Bruges meanwhile, might be somewhere you initially think of more as a tourist hotspot than a business hub, and to a certain extent, that’s true, as Buelens tells us, “With Bruges, one of our unique selling points is the city of Bruges itself. It receives 8 million visitors a year, of which 17% are British. The city of Bruges has been called the Venice of the North, and with Ostend only 30 km away, that means Bruges can practically say it has its own airport. For us it allows us to not only to sell to outgoing traffic but incoming traffic for the city, and over the last few seasons we’ve been promoting visiting Bruges through the city of Ostend.”

Beyond its appeal as a tourist attraction, however, Ostend Bruges Airport is also set to play a crucial role in the logistics of not just the country, but the entire continent.

“The uniqueness of Ostend Bruges airport, and we see this a lot now in the pre-Brexit discussions we’re having, is that people are looking for logistic ways to make sure products that are imported into the UK will arrive on time,” Buelens points out. “We’re a 24/7 airport, we can do traffic during the night. We have a runway that can receive and allow to take off the biggest aeroplanes in our industry. From a passenger standpoint that is under-utilised, but this year we have 25 to 26 destinations serving 450,000 passengers, which is not a lot. More and more passengers are discovering Ostend has a quick, easy-to-use airport.”

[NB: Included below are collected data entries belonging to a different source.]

the reaction MoF6* + BH2* → MoF5* + BH2F* on Mo(110) was studied in harmonic transition-state theory on optB88-vdW//rev-vdW-DF2 (remark: the same calculation in rev-vdW-DF2 missed its lab check on barriers; the path may rise further; only an estimate, as no saddle converged; further bonds break past the saddle), where its log₁₀(k_−1/s⁻¹), reverse step, per site with θ = 1 for each reacting adsorbate, T = 300 °C equals 0.0. the reaction Ru(EtCp)(dmpd)* → Ru(dmpd)* + (EtCp)* on Ru(0001) (dmpd: 2,4-dimethylpentadienyl) was studied in harmonic transition-state theory on r2SCAN+rVV10//rev-vdW-DF2 (remark: the same calculation in rev-vdW-DF2 missed its lab check on barriers; a lower path, on which other bonds change too, may exist; DFT didn't follow the whole path; the saddle is mainly another motion than the bond's breaking), where its log₁₀(k_−1/s⁻¹), reverse step, per site with θ = 1 for each reacting adsorbate, T = 300 °C equals -19.8 and its common logarithm of the reaction probability per molecule striking the surface from the gas at 300 °C equals 0.0. the reaction SiFI* → SiF* + I* on Si-terminated tetragonal MoSi2(112) was studied in harmonic transition-state theory on optB88-vdW//rev-vdW-DF2 (remark: the same calculation in rev-vdW-DF2 missed its lab check on barriers; the surface itself rearranges), where its log₁₀(k_−1/s⁻¹), reverse step, per site with θ = 1 for each reacting adsorbate, T = 300 °C equals 10.1.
scalar-relativistic MP2 run on isolated neutral Sc–Pt diatomic system, lowest electronic state found, classical scattering, repulsive part of the potential, vs. center-of-mass energy (remark: not checked against measurements; far from CCSD(T), as second order isn't enough) finished: diffusion cross section at 100 eV = 4.12 Å²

formula, space group, functional, shear modulus G [GPa], elastic modulus [GPa], measured
beta-AgGaO2, -, DFT-r2SCAN, 16, 45, -
tetragonal MgTiGa2, P4/mmm, DFT-r2SCAN, 39, 102, -
rhombohedral CdIn2SnO6, R3, DFT-r2SCAN, 60, 160, -
monoclinic Ba3SbP, P2_1/c, r2SCAN+rVV10, 13, 35, -
rhombohedral Sr3Au2, R-3, DFT-r2SCAN, 11, 30, -
monoclinic In5Sn6, C2/m, r2SCAN+rVV10, 15, 40, -
tetragonal Ti2ON, P4/mmm, DFT-r2SCAN, 146, 367, -
orthorhombic CuAsSe, Pnma, DFT-r2SCAN, 27, 72, -
orthorhombic Mg3Cu2Si2, Pbcm, DFT-r2SCAN, 30, 80, -
alpha-Pb3V2O8, -, DFT-r2SCAN, 22, 56, -
orthorhombic Au2Ga, Cmc2_1, DFT-PBEsol, 36, 98, -
cubic Co7NiSi16, Fm-3m, DFT-PBEsol, 78, 205, -
rhombohedral SrZrN2, R-3m, DFT-r2SCAN, 117, 283, -
rhombohedral RbScS2, R-3m, r2SCAN+rVV10, 34, 85, -
monoclinic SrCa7Hf12O32, Cm, DFT-r2SCAN, 54, 142, -
monoclinic TlHP2O7, P2_1/c, r2SCAN+rVV10, 24, 62, -
B2 ZrCo, -, DFT-r2SCAN, 67, 173, "shear modulus 49.2 GPa (polycrystal, 296 K, ultrasonic), Young's modulus 132 GPa (polycrystal, 296 K, ultrasonic)"
hexagonal Cs2TiGe3O9, P6_3/m, DFT-r2SCAN, 46, 113, -
orthorhombic NbCu, Cmcm, r2SCAN+rVV10, 52, 141, -
cubic Hf2RuOs, Fm-3m, DFT-r2SCAN, 119, 303, -
hexagonal ScMgAu2Si2, P-6m2, DFT-r2SCAN, 59, 151, -
tetragonal Ta4W, I4/m, DFT-PBEsol, 76, 205, "Ta0.8W0.2 (alloy, Im-3m): Young's modulus 269 GPa (polycrystal, powder metallurgy, read from smoothed curve)"
orthorhombic NaCdBi, Pnma, r2SCAN+rVV10, 13, 34, -
rhombohedral K4MgCl6, R-3c, DFT-r2SCAN, 12, 29, -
| Formula | Space group | observed | Functional | Result |
|---|---|---|---|---|
| cerium iron phosphide Ce2Fe12P7 | P-6 | - | DFT (r2SCAN) | resistivity times mean free path along worst axis 264 ×10⁻¹⁶ Ω m²; spin polarisation of current 1 % |
| BiPbIO6 | P312 | - | DFT (r2SCAN) | distance to the next valence band 0.89 eV |
| HfVF6 | C2/m | - | r2SCAN+U | field gradient Vzz (Hf) -0.22 ×10²¹ V/m²; field gradient's asymmetry (Hf) 0.57; quadrupole coupling size (Hf) 17.8 MHz; highest NQR line (Hf) 3.69 MHz; field gradient Vzz (V) 0.015 ×10²¹ V/m²; field gradient's asymmetry (V) 0.24 |
| V4CoIr3 intermetallic | I4/mmm | - | DFT (r2SCAN) | states at the Fermi level 0.80 per eV per atom |
| C2H7O2N3 | P-1 | volume = 7.98 Å³/atom (293 K, diffraction) | r2SCAN+rVV10 | volume 7.6 Å³ per atom |
| Mg3Te2O6Cl2 | C2/m | - | r2SCAN+rVV10 | electrons per atom (filled shells, O 2p) 5.2; band centre from the valence band top (filled shells, O 2p) -2.25 eV |
| TbHg3 intermetallic | P63/mmc | - | DFT (r2SCAN) | mean Bader basin volume (Tb) 17.6 Å³; mean Bader basin volume (Hg) 25.3 Å³ |
| sodium silver hafnium fluoride NaAg2HfF8 | P2/m | - | r2SCAN+rVV10 | sizes of spin moments (with spin-orbit coupling, Ag) 0.30 μB |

Calculated properties

Pt1 Se1 Te1(11-20) surface [P3m1] (3.9 Å film) was studied in DFT (r2SCAN), where its conduction band minimum below the vacuum level equals 4.2 eV. Within DFT (PBEsol), a (100) film of O2 Zr1 (about 8 Å thick, with Se for the outermost O) is found to have a conduction band minimum below the vacuum level of 4.6 eV. Within HSE06@PBE, Cd1 Hg1 S3 Zn1(11-20) surface [P3m1] (8.2 Å film) is found to have a conduction band minimum below the vacuum level of 4.3 eV. A sheet of Sn5S9Se [Cm] (1 layer) was studied in DFT (LDA) (remark: doubtful), where its conduction band minimum below the vacuum level equals 5.4 eV. Within DFT (PBEsol), a sheet of In1 Sb2 Sc1 Te6 (remark: doubtful) is found to have a conduction band minimum below the vacuum level of 4.8 eV. The (11-20) surface of MgCd4Se5 [R3m] (4.4 Å film) was studied in DFT (PBE), where its conduction band minimum below the vacuum level equals 3.8 eV. O4 Rh1 Ta1(110) surface [I4<sub>1</sub>md] (9.5 Å film) was studied in DFT (LDA), where its conduction band minimum below the vacuum level equals 6.4 eV. monoclinic AlNbO<sub>4</sub>(100) surface (5.8 Å film) was studied in DFT (PBEsol), where its conduction band minimum below the vacuum level equals 3.9 eV. Within vdW-DF-C09, a sheet of As2 Cl2 Lu1 V1 [Pm] (1 layer) (remark: doubtful) is found to have a conduction band minimum below the vacuum level of 5.0 eV. Within optB86b-vdW, a sheet of Ag1 N1 O2 [Imm2] (3 layers) is found to have a conduction band minimum below the vacuum level of 5.9 eV. Within HSE06@PBE, cotunnite-type BaCl<sub>2</sub>(001) surface (14.0 Å film) is found to have a conduction band minimum below the vacuum level of 1.2 eV. Within DFT (LDA), a (001) film of Cl1 In1 (about 9 Å thick, with Au for the outermost In) is found to have a conduction band minimum below the vacuum level of 4.1 eV.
First-principles data

SnCoFeMn (space group Pmmm, #47) | GGA-PBEsol | bulk elastic modulus 166 GPa
ScFe2In (space group Fm-3m) | GGA-PBEsol | bulk elastic modulus 5 GPa
Hg2Zn3S4Se (space group R3m) | Stillinger-Weber (force field) | bulk elastic modulus 81 GPa
Ge4MgSSe4 (space group R3m) | MACE-MPA-0 (machine-learned potential) | bulk elastic modulus 29 GPa
Pb3GeS4 (space group R-3m, #166) | PET-MAD-S 1.6 (machine-learned potential) | bulk elastic modulus 58 GPa
BaLaZr2O5 (space group P4/mmm) | GGA-PBEsol | bulk elastic modulus 146 GPa
ordered HgS0.625Te0.375 (space group P3m1, #156) | Stillinger-Weber (force field) | bulk elastic modulus 54 GPa
TaCsOBrF3 (space group P1, #1) | rVV10 | bulk elastic modulus 18 GPa
FeRuSi8 (space group Cmmm) | r2SCAN meta-GGA | bulk elastic modulus 154 GPa
Ag2Pt5Pd (space group P2/m, #10) | GGA-PBEsol | bulk elastic modulus 229 GPa
ordered Hf0.5Ti0.5Ge2 (space group Amm2, #38) | GGA-PBEsol | bulk elastic modulus 120 GPa
TaGaO4 (space group Cmmm, #65) | vdW-DF2 | bulk elastic modulus 172 GPa
Mg2AlGa3O8 (space group Cm) | MACE-MPA-0+D3(BJ) (machine-learned potential) | bulk elastic modulus 195 GPa
Zr3NbC2N2 (space group Cmmm, #65) | GGA-PBEsol | bulk elastic modulus 273 GPa
CuHfSc2 (space group P4/mmm, #123) | BEEF-vdW | bulk elastic modulus 79 GPa
InZr3N (space group Pmmm, #47) | PET-OMAD-S (machine-learned potential) | bulk elastic modulus 113 GPa
Cd4As3P5 (space group P2) | DFT-LDA | bulk elastic modulus 56 GPa
Hg6S5Te (space group P3m1) | GGA-PBEsol | bulk elastic modulus 55 GPa
CuY (space group Pm-3m, #221) | PET-OMAD-S (machine-learned potential) | bulk elastic modulus 72 GPa [experimental value: bulk modulus 70.1 GPa (single crystal, from measured single-crystal elastic constants)]
CoFeMnSi (space group F-43m, #216) | MACE-MPA-0 (machine-learned potential) | bulk elastic modulus 184 GPa
Ti2Au2NiCuZn2 (space group P-4m2) | GGA-PBEsol | bulk elastic modulus 159 GPa
Hf4SbC2As (space group P-6m2, #187) | MACE-MPA-0 (machine-learned potential) | bulk elastic modulus 167 GPa
Ta5Cr (space group P4/mmm) | GGA-PBEsol | bulk elastic modulus 212 GPa
SnPdScMg (space group F-43m, #216) | PET-OMAD-S (machine-learned potential) | bulk elastic modulus 84 GPa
According to DFT (r2SCAN), the strontium nickel germanide SrNi2Ge2 [Fmmm] has a density ρ of 6.519 g/cc, an average nearest-neighbour interatomic distance of 2.539 angstrom and a mean interatomic distance between germanium and its 4 nearest neighbouring atoms of 2.352 angstrom.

Calculated properties

K2MnCl5 (potassium manganese chloride) in P4/mmm, element: Cl by r²SCAN+U → principal component of the electric field gradient at the chlorine nucleus 14.30 10²¹ V/m², Cl quadrupolar asymmetry parameter η_Q 0.23, ³⁵Cl NQCC 28.24 MHz, ³⁵Cl NQR frequency 14.24 MHz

Computed values

We ran r²SCAN+U on K2LiFeF6 (P4/mmm) and found that its net magnetic moment μ is 0.00 Bohr magnetons per atom.
When Pb2MnNbO6 (P1) is calculated with r²SCAN+rVV10, the net magnetic moment μ is 0.00 Bohr magnetons per atom.
When Lu6MnBi2 (P-62m) is calculated with r2SCAN, the net magnetic moment μ is 0.06 Bohr magnetons per atom.
When Be8SiAs4 (I4/m) is calculated with r2SCAN, the net magnetic moment μ is 0.00 Bohr magnetons per atom.
We ran r²SCAN+U on CsFeO2 (P41212) and found that its net magnetic moment μ is 0.00 Bohr magnetons per atom.
When CsK2Cd3As3 (P-62m) is calculated with HSEsol, the net magnetic moment μ is 0.00 Bohr magnetons per atom.
We ran r²SCAN+rVV10 on VI3 (Fddd) and found that its net magnetic moment μ is 0.50 Bohr magnetons per atom. Experiment gives VI3 (R-3) a saturation moment per atom of 0.3 μB (magnetization).
We ran HSEsol on NaLi2GaP2 (I-42d) and found that its net magnetic moment μ is 0.00 Bohr magnetons per atom.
Computed values

β-phase Si₃N₄(10-10) at coverages of 4.5 NH₂ nm⁻² and 4.5 NH nm⁻², reaction NH2* + aniline → NHPh* + NH3 (surface group's replacement), calculated in a cell of 1.32 square nanometers by HSE06-D3(BJ)//r2SCAN+rVV10 (remark: not checked against measurements) → barrier height ΔE‡ referenced to the adsorbed reactant state 1.80 eV, energy of the activated complex with the isolated reactants taken as zero 0.83 eV, reverse activation barrier Ea,r with respect to the adsorbed products 1.35 eV, overall barrier height including desorption, max(Ej − Ei) over all states i and later states j 1.80 eV
hydroxylated (101) face of α-cristobalite (SiO₂) bearing 4.9 Q³ silanols per nm², etch step (*O)3Si(CF3) + H2O(g) → (*O)3Si(OH) + CHF3(g) (H2O replacing CF3), computational cell spanning 1.63 nm² in the surface plane by RPBE//r2SCAN+rVV10 (remark: r2SCAN+rVV10 missed its lab check on barriers; a higher saddle may lie on the way) → ΔE‡ relative to the adsorbed reactants 1.81 eV, transition-state energy minus the sum of the isolated reactant energies 1.55 eV, reverse activation barrier with respect to the adsorbed final state 3.03 eV
Si(001)-(2×1) with all other surface sites capped by Br, reaction AsH3(g) → AsH2* + H* (dissociative adsorption) at the two atoms of one dimer (bare Si and bare Si), cell cross-section 2.36 nm² parallel to the surface by HSE06-D3(BJ)//r2SCAN+rVV10 with a ωB97M-V cluster correction (remark: r2SCAN+rVV10 missed its lab check on barriers) → forward reaction barrier from the adsorbed state 0.80 eV, ΔE‡ measured from the infinitely separated reactants -0.47 eV, reverse barrier 2.25 eV
otherwise adsorbate-free Si(001)-(2×1), reaction Cl* + H* → HCl(g) (recombinative desorption) at facing atoms of two dimer rows (Ge-Cl and Ge-H), cell cross-section 2.36 nm² parallel to the surface by rev-vdW-DF2//r2SCAN+rVV10 (remark: r2SCAN+rVV10 missed its lab check on barriers; a state with two lone dangling bonds may have a lower, spin-polarized form) → activation energy Ea 1.02 eV, Eb,rev referenced to the adsorbed products 0.10 eV, energetic span δE, max(Ej − Ei) with state j after state i, desorption included 1.30 eV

They’re also opening up Ostend’s airport into whole new market sectors, Buelens says, “A new activity we have started in the last two years is private and business aviation. We’ve built a brand-new terminal. It’s a very nice installation and we foresee growth in that sector.”

Buelens adds that it’s a sector that Antwerp Airport is also seeing activity in.

“Antwerp is comparable in size and capability to London City Airport. We have less activity but a developed business and private aviation industry with all the big names in business aviation being represented,” he says. “It’s safe to say that 80% of our activities are business and private aviation-related. We also have one of the biggest pilot schools in Antwerp (e.g. BAFA, EPC), and the passenger activity at Antwerp has tripled in the last four years.”

A Changing World
Having airports in two such very distinctive environments means EGIS has a unique perspective on the rapidly changing environment airports function in and how people’s priorities regarding them are changing.

Antwerp Airport, for instance, originally an airport just outside its host city, has come to find itself being absorbed as the city grows.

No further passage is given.